**Task instructions**
Find the number of lines below in which the word "predicts" occurs. Write only that number.

Segment Start: Given information

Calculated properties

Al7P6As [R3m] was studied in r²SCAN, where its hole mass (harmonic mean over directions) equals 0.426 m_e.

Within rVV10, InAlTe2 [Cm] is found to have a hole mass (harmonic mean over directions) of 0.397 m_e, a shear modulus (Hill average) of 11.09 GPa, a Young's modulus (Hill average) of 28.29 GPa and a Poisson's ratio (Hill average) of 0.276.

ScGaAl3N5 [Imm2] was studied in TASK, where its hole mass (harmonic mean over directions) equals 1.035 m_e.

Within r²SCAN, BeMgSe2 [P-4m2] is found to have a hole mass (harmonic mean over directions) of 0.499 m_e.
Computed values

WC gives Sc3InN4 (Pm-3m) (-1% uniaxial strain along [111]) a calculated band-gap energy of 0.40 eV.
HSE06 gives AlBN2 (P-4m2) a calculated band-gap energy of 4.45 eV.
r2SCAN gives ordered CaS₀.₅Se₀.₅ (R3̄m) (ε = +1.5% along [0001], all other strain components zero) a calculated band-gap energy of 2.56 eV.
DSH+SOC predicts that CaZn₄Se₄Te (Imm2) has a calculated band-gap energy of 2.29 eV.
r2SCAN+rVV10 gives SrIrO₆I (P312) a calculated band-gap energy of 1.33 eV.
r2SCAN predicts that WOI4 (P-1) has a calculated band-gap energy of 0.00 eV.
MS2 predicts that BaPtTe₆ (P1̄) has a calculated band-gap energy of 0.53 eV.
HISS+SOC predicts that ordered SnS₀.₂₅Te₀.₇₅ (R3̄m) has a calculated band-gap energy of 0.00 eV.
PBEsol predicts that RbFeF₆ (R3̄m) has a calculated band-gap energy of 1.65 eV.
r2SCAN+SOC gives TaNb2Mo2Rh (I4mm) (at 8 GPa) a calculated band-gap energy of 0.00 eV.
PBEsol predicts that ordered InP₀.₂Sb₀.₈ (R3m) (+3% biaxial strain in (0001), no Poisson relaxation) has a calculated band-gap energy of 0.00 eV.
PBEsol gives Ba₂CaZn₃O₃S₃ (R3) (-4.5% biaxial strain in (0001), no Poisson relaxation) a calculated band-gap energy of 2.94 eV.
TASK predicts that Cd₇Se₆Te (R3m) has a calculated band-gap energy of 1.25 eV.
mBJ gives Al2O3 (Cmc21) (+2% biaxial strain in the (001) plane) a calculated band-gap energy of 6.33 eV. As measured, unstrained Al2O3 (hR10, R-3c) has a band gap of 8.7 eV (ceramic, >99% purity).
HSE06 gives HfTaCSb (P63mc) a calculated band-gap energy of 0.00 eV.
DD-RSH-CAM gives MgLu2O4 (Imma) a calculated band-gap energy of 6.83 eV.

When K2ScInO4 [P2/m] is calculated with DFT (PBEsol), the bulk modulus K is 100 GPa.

Segment End: Given information
Segment Start: Given information

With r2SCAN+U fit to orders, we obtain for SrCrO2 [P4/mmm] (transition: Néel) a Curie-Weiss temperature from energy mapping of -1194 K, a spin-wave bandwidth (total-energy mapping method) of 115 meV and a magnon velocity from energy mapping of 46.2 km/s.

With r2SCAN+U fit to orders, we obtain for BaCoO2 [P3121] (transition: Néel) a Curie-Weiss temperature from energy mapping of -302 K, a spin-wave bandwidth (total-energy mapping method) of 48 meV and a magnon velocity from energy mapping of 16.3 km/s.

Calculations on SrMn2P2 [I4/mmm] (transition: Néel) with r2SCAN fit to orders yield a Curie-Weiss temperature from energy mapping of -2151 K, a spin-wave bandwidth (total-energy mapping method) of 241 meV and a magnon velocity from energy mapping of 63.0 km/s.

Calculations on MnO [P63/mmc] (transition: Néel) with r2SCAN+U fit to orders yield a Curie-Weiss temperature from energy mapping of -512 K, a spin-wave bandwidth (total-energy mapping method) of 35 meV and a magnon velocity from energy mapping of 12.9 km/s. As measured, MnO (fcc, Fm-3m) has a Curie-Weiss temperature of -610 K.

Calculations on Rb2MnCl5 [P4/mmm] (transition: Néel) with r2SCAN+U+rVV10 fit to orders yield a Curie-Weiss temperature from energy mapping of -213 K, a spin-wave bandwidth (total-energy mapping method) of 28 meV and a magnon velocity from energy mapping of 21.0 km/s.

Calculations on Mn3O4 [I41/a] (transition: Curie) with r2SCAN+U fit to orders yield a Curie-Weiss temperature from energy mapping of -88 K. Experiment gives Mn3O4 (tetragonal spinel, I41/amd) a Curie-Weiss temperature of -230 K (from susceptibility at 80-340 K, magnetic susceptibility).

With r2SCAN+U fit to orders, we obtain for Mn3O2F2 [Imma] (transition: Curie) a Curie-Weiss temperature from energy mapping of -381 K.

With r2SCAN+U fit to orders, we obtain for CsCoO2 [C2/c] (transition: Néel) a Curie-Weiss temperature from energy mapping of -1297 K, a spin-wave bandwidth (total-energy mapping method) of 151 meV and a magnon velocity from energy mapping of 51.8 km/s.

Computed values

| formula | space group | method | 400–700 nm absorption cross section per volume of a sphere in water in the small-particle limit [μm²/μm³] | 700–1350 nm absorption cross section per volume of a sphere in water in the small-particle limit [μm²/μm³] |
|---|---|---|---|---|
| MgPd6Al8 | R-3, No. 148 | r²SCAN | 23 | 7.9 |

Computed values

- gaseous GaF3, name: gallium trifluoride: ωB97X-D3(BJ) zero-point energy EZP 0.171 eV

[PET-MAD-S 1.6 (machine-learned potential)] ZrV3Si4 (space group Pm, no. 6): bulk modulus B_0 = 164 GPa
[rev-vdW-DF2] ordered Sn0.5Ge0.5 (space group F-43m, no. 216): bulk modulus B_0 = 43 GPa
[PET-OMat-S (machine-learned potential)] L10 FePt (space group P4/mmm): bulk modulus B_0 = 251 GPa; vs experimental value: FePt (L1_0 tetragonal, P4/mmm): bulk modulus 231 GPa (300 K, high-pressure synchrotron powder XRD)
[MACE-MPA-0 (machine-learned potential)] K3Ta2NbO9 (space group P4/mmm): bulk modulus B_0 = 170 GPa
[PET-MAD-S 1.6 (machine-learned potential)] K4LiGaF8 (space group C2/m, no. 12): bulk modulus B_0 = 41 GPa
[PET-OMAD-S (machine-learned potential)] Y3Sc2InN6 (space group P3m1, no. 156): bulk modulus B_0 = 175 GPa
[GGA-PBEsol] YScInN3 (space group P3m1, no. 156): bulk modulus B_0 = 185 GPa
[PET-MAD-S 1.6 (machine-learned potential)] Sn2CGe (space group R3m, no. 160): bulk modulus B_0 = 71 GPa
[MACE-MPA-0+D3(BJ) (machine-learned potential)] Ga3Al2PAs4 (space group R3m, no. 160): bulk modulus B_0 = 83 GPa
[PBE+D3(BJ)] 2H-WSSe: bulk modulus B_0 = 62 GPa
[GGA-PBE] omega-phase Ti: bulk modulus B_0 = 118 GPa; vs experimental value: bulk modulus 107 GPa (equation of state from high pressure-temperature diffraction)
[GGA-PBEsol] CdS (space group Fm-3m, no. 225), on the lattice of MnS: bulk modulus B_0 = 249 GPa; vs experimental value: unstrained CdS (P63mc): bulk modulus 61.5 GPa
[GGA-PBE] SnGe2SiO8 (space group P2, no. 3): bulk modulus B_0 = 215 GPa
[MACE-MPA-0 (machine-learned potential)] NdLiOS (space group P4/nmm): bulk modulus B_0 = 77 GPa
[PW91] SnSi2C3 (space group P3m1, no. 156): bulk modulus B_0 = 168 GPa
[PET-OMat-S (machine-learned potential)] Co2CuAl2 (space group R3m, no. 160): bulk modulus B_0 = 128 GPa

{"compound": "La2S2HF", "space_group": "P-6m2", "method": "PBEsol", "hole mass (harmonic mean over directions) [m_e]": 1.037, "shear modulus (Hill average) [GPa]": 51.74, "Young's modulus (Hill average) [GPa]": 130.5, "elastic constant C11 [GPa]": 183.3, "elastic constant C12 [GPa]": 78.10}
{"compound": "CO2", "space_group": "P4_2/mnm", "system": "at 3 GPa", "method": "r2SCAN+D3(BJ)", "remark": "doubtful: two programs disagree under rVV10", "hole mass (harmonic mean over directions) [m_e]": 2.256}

Segment End: Given information

**Answer area**
7